14. The portable electronic device defined in claim 9 wherein the arms of the first antenna
resonating element, the second antenna resonating element, and the third antenna resonating
element are aligned with a common axis.
15. The portable electronic device defined in claim 14 wherein the arms of the first and
second antenna isolation elements are aligned with the common axis.
16. The portable electronic device defined in claim 15 wherein the arms of the first and
second antenna isolation elements comprise L-shaped conductors.

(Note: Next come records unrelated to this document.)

Calculated results with some random noise added

formula, symmetry, case, method, remark, result
Al2O3, C2/m, "indium hopping via vacancies, θ-phase, on Al's site, paired with a vacancy of Al, charge -3", approximate HSE06, -, migration energy (along [0 1 0]) 2.38 eV
α-quartz SiO2, P3221, F_O-N_O pair, approximate HSE06, F_O–N_O(0) has rearranged away from the named sites, equilibrium binding energy at mid-gap 3.91 eV
monoclinic ZrO2, P21/c, complex of substitutional tantalum on the zirconium sublattice and a hydrogen atom at an interstitial site, approximate HSE06, -, binding energy (positive if they attract) (Ta_Zr(0) + H_i(-1) → Ta_Zr–H_i(-1)) 0 eV
HfO2, Pca21, complex of C on the O site and Sr on the Hf site, approximate HSE06, C_O–Sr_Hf(+4) has rearranged away from the named sites; C_O–Sr_Hf(+4) may not be converged, location of ε(+4/+1) above the valence band edge 2.99 eV
h-BN, P63/mmc, N on the B site, approximate HSE06, the host may rearrange around N_B(-1), "0/-1 level, VBM-referenced 5.39 eV"
4H-SiC, -, Cl atom occupying a C site, approximate HSE06, -, energy of the +2/+1 transition above the valence band top 2.35 eV
wurtzite AlN, P63mc, Sc on Al's site next to interstitial N, approximate HSE06, -, thermodynamic 0/-1 level above the valence band 2.44 eV
HfZrO4, Pc, "Al_Hf substitutional defect immediately neighbouring W occupying one Hf site, an ordered alloy", approximate HSE06, -, depth of the +1/0 level below the CBM 2.15 eV
diamond cubic Si, Fd-3m, nearest-neighbor pair of a vacancy on the Si site and Ge on the Si site, approximate HSE06, -, binding energy (positive if they attract) (between neutral defects) 0.16 eV
wurtzite GaN, P63mc, complex of P at a site normally held by N and Mg at a site normally held by Ga at nearest-neighbour separation, approximate HSE06, Mg_Ga–P_N can rearrange into a lower defect, energy released by the reaction Mg_Ga(-1) + P_N(0) → Mg_Ga–P_N(-1) 0.12 eV
wurtzite BeO, P63mc, B_Be-Li_Be pair, approximate HSE06, -, binding energy (positive if they attract) (Fermi level at the valence band's top) 0.4 eV
tungstenite (WS2), P63/mmc, interstitial H next to O at a site normally held by S, approximate HSE06, -, association energy for O_S(0) + H_i(0) → O_S–H_i(0) 0.7 eV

17. Wireless communications structures comprising:
a ground plane;
a first antenna resonating element having at least a first arm and being configured
to carry data signals at a first communications frequency;
a second antenna resonating element having a first arm and being configured to carry
data signals at the first communications frequency, wherein the first arm of the first
antenna resonating element and the first arm of the second antenna resonating element
are parallel to a common axis; and
at least a first antenna isolation resonating element between the first antenna resonating
element and the second antenna resonating element, wherein the first antenna resonating
element and the ground plane form a first antenna, wherein the second antenna resonating
element and the ground plane form a second antenna, and wherein the first antenna
isolation resonating element and the ground plane form a first antenna isolation element
that serves to isolate the first antenna from the second antenna at the first communications
frequency.
18. The wireless communications structures defined in claim 17 further comprising:
a third antenna resonating element having at least a first arm and being configured
to carry data signals at the first communications frequency; and
a second antenna isolation resonating element between the second antenna resonating
element and the third antenna resonating element.

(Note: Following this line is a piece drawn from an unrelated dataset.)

Surrogate-model predictions

Crystal & Method & Remark & Work of separation [J/m²] \\
\hline
Al (111) on top of Bi$_2$O$_3$ (−101) & ML-estimated r2SCAN+rVV10 & this method failed a lab check: a work of adhesion's change between two substrates & 1.15 \\
hexagonal Tm (10-10)/rhombohedral KErS$_2$ (0001) interface & ML-estimated r2SCAN+rVV10 & this method failed a lab check: work of separation & 0.76 \\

19. The wireless communications structures defined in claim 18 wherein the first and second
antenna isolation resonating elements each have an arm that is parallel to the common
axis.
20. The wireless communications structures defined in claim 19 wherein the first and third
antenna resonating elements each have a second arm, wherein the second arms in the
first and third antenna resonating elements are perpendicular to the first arms in
the first and third antenna resonating elements and are shorter than the first arms
in the first and third antenna resonating elements.